The poorest of Slovakia's 500,000 or so Roma live in clusters of wooden shacks without mains water or sewerage, on refuse-strewn wasteland, often segregated from “white Slovak” housing. Families pack into freezing huts. Roma were usually the first to lose their jobs when communism collapsed. Whole villages have been living for years on meagre child-benefit payments, charity and foraging. With no jobs to be had, parents have lost sight of the link between education and employment, so many Roma children are growing up unschooled.

Slovakia's “Roma parliament”, a community body, said last month that the favoured destinations for Roma emigrants this year would be Britain, Belgium, the Netherlands, Sweden, Finland, Denmark and the Czech Republic. Many may be too poor to make the trip to Britain. But for those who can scrape £60 ($110) together, there is a flight from Bratislava to London.

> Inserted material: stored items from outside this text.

Calculated properties

hybrid DFT (HSE06) run on indium gallium zinc oxide [#10], hafnium substitutional on indium adjacent to a zinc monovacancy, Ga and Zn ordered in rows, charge 0, spin 1/2, on the In site with 6 O at a mean 2.19 Å, about C1 symmetry, nucleus: Ga with 5 O at 1.87 to 2.18 Å, 1.89 Å from the atom with the most spin (remark: this charge is never the stable one; the isotropic part lacks core polarization) finished: principal ⁶⁹Ga hyperfine value (smallest in size) = -96.2 MHz, principal ⁶⁹Ga hyperfine value (middle in size) = -97.9 MHz, principal ⁶⁹Ga hyperfine value (largest in size) = -100 MHz
hybrid DFT (HSE06) run on wurtzite gallium mononitride [#186], lithium substitutional on gallium, charge +1, spin 3/2, about Cs symmetry, nucleus: Ga with 4 N at 1.92 to 1.95 Å, 1.95 Å from the atom with the most spin, mean of 4 alike (remark: a lower, rearranged state exists; the ground state is unsure; the isotropic part lacks core polarization) finished: principal ⁶⁹Ga hyperfine value (smallest in size) = -34.4 MHz, principal ⁶⁹Ga hyperfine value (middle in size) = -36.3 MHz, principal ⁶⁹Ga hyperfine value (largest in size) = -36.8 MHz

DFT results

Calculations on RhAs [Pnma] with r2SCAN yield an elastic stiffness constant C44 of 76.6 GPa, an elastic stiffness constant C55 of 81.7 GPa and an elastic stiffness constant C66 of 74.5 GPa.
DFT results

When Ta substituting for Mo in WMoO6 [P4mm] (1 in 4) is calculated with PET-MAD-S 1.6 (machine-learned potential), the ΔE_sub is -1.88 eV.
When Sb_Ge (site 1 of 2) in ordered Si0.5Ge0.5 [P63mc, #186] (1 out of 16) is calculated with DFT-LDA (remark: doubtful: it includes the strain energy of another functional's geometry), the ΔE_sub is 0.92 eV.
When As substituting for S (site 2 of 3) in Sn2S3Te [P3m1] (1 in 12) is calculated with PBEsol+D3 (remark: doubtful: it includes the strain energy of another functional's geometry), the ΔE_sub is 1.35 eV.
When Ge_Al in wurtzite AlN [P63mc, #186] (doped at 1 in 36, biaxially strained by +2.4% in the (0001) plane) is calculated with GGA-PBEsol, the ΔE_sub is 4.54 eV.
We ran r2SCAN meta-GGA on Cd_In (site 1 of 5) in Al1 As6 In5 [P3m1, #156] (1 out of 15) (remark: doubtful: it includes the strain energy of another functional's geometry) and found that its ΔE_sub is 1.00 eV.
When Zn_In in ordered In0.5Al0.5P0.5As0.5 [R3m, #160] (1 out of 7) is calculated with revTPSS (remark: doubtful: it includes the strain energy of another functional's geometry), the ΔE_sub is 0.74 eV.
When As substituting for C (site 1 of 3) in 6H-SiC [P63mc] (1 in 24) is calculated with GGA-PBE (remark: doubtful: it includes the strain energy of another functional's geometry), the ΔE_sub is 4.21 eV.
We ran MACE-MPA-0 (machine-learned potential) on Cd_Cu (next to 3 Ag and 8 Al) in Ag1 Al6 Co1 Cu2 [P3m1, #156] (1 out of 6) and found that its ΔE_sub is 1.68 eV.
When As_S (next to 1 Hg and 3 Mg) in ordered Mg0.5Hg0.5S [R3m, #160] (1 out of 14) is calculated with PET-OMat-S (machine-learned potential), the ΔE_sub is 2.48 eV.
When Ga substituting for Si (next to 1 Mo, 3 Nb, 9 Si and 1 Ti) in TiNb2MoSi8 [C222] (1 in 16) is calculated with rev-vdW-DF2 (remark: doubtful: it includes the strain energy of another functional's geometry), the ΔE_sub is 0.20 eV.
We ran r2SCAN meta-GGA on Sb_Se in a sheet of ordered InSe0.5S0.5 (1 out of 8) (remark: doubtful: it includes the strain energy of another functional's geometry) and found that its ΔE_sub is 2.24 eV.
We ran vdW-DF-cx on Ca_Ba in CaC2-type BaO2 (1 out of 8) (remark: doubtful: it includes the strain energy of another functional's geometry) and found that its ΔE_sub is 0.24 eV.
We ran r2SCAN meta-GGA on N_Ge in Ge1 Si5 [P2/m, #10] (1 out of 4) (remark: doubtful: it includes the strain energy of another functional's geometry) and found that its ΔE_sub is 1.16 eV.
When Br_Se in S1 Se1 Si1 [Pban, #50] (1 out of 16) is calculated with r2SCAN+D3(BJ) (remark: doubtful: it includes the strain energy of another functional's geometry), the ΔE_sub is 0.84 eV.
We ran GGA-PBEsol on N substituting for S in NbSnS2 [P63/mmc] (1 in 16) and found that its ΔE_sub is 1.32 eV.
When Sb substituting for Se in MoSeTe [P-6m2] (1 in 8) is calculated with DFT-LDA (remark: doubtful: it includes the strain energy of another functional's geometry), the ΔE_sub is 1.63 eV.
We ran GGA-PBEsol on Cl_O (site 1 of 3) in ordered Mg0.4Zn0.6O [C2/m, #12] (1 out of 15) (remark: doubtful: it includes the strain energy of another functional's geometry) and found that its ΔE_sub is 4.33 eV.
We ran WC on Sb_Te in ordered GeTe0.25Se0.75 [R3m, #160] (1 out of 4) (remark: doubtful: it includes the strain energy of another functional's geometry) and found that its ΔE_sub is 0.72 eV.
We ran GGA-PBEsol on P substituting for O in CuO [P42/mmc] (1 in 16) and found that its ΔE_sub is 2.09 eV.
We ran GGA-PBEsol on Al substituting for Ge in GeSi7 [R3m] (1 in 4) and found that its ΔE_sub is 0.91 eV.
We ran r2SCAN+rVV10 on Mg_Ti (site 1 of 2) in ordered Hf0.5Ti0.5Si1.5Ge0.5 [Cm, #8] (1 out of 4) (remark: doubtful: it includes the strain energy of another functional's geometry) and found that its ΔE_sub is 2.60 eV.
We ran SevenNet-0 (machine-learned potential) on I substituting for Se (site 2 of 3) in Pb4SnSe5 [R-3m] (1 in 20) and found that its ΔE_sub is -0.03 eV.
When Si substituting for Al in RbKAl2F8 [Cmmm] (1 in 4) is calculated with PET-OMat-S (machine-learned potential), the ΔE_sub is 5.08 eV.
We ran r2SCAN meta-GGA on Sn_Sb in tetragonal Mn2Sb [P4/nmm, #129] (1 out of 8) (remark: not the ground state; doubtful: two programs disagree under PBEsol) and found that its ΔE_sub is 0.29 eV.
When Hf_Y in M'-type YTaO4 (1 out of 4) is calculated with GGA-PBE (remark: doubtful: it includes the strain energy of another functional's geometry), the ΔE_sub is 2.53 eV.
We ran rev-vdW-DF2 on In_Si (next to 5 Si and 5 W) in ordered W0.75Mo0.25Si2 [Pmmm, #47] (1 out of 16) (remark: doubtful: it includes the strain energy of another functional's geometry) and found that its ΔE_sub is 2.44 eV.
When P substituting for Se in WSeTe [P-6m2] (1 in 8) is calculated with rev-vdW-DF2, the ΔE_sub is 0.94 eV.
We ran PBE+D3(BJ) on Sb_Te in ordered InTe0.25Se0.5S0.25 [P3m1, #156] (1 out of 4) and found that its ΔE_sub is 1.17 eV.
We ran GGA-PBE on Pt substituting for Os in Os [P63/mmc] (1 in 36) and found that its ΔE_sub is 0.35 eV.
We ran GGA-PBEsol on B_Si (site 2 of 4) in Ge1 Si1 Sn1 [P3m1, #156] (1 out of 12) (remark: doubtful) and found that its ΔE_sub is 1.30 eV.
When Cd substituting for Ga (site 2 of 3) in Ga3AlO6 [R3] (1 in 12) is calculated with GGA-PBEsol, the ΔE_sub is 4.41 eV.
We ran GGA-PBE on Se_S in Ca1 S1 [F-43m, #216] (1 out of 16) and found that its ΔE_sub is 0.26 eV.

The British government is under particular pressure because it is throwing the labour market open immediately to workers from the new member-states. The south-east of England is already awash with Polish builders and nannies. More may come in May when the remaining restrictions lapse - and a good thing too. But would those who fail to find work be eligible for welfare benefits?

That is not clear. A senior diplomat in one of the accession countries says that he has appealed to London several times for guidance, but that the answers he has received have been incomprehensible and contradictory. One thing is clear, however: EU countries cannot introduce laws that discriminate against other EU citizens on grounds of nationality, so the benefit rules that apply to Britons must apply to immigrants from the rest of the EU.

Other EU countries clearly fear that their welfare systems might be open to abuse. Last week, Goran Persson, the Swedish prime minister, said that workers from the new member-states would, “once inside our country, have access to the entire social security safety net. I expect enormous problems unless we protect ourselves.” The Swedes - and almost all other EU countries except Britain and Ireland - will require workers from eastern Europe to get work permits for the first few years.

Britain is - so far - resisting taking similar measures. British officials point out that insisting on permits for those who want to work will do nothing to roll back one of the fundamental freedoms of the EU - the freedom to move from one country to another. Even without the right to work, central European immigrants could apply for the bottom level of the British social safety net - means-tested payments such as income support and housing benefit.

To qualify for those, applicants must meet a test of “habitual residence” in Britain. This used to be defined as six months' unbroken residence, but the conditions were softened after complaints from Britons who had spent time abroad. Government officials are talking of reintroducing a well-defined “habitual residence” test.

Would such a measure - combined with the fact that the most generous benefits are restricted to people with a record of employment - solve the problem? Not necessarily. Central Europe's poor may still come, on the grounds that poverty in Britain is unlikely to be worse than destitution is Slovakia; and, as one British minister puts it, “If people are lying around on the streets, we won't leave them to die.” The burden of providing emergency housing and food would fall on local social-services departments. This kind of help is normally regarded as strictly temporary, until a more permanent solution can be found. What that solution might be in the case of Roma immigrants is unclear.

The UK government may change the benefits system to deal with the 'threat' of lots of citizens from CEE countries moving to the UK after 1 May 2004.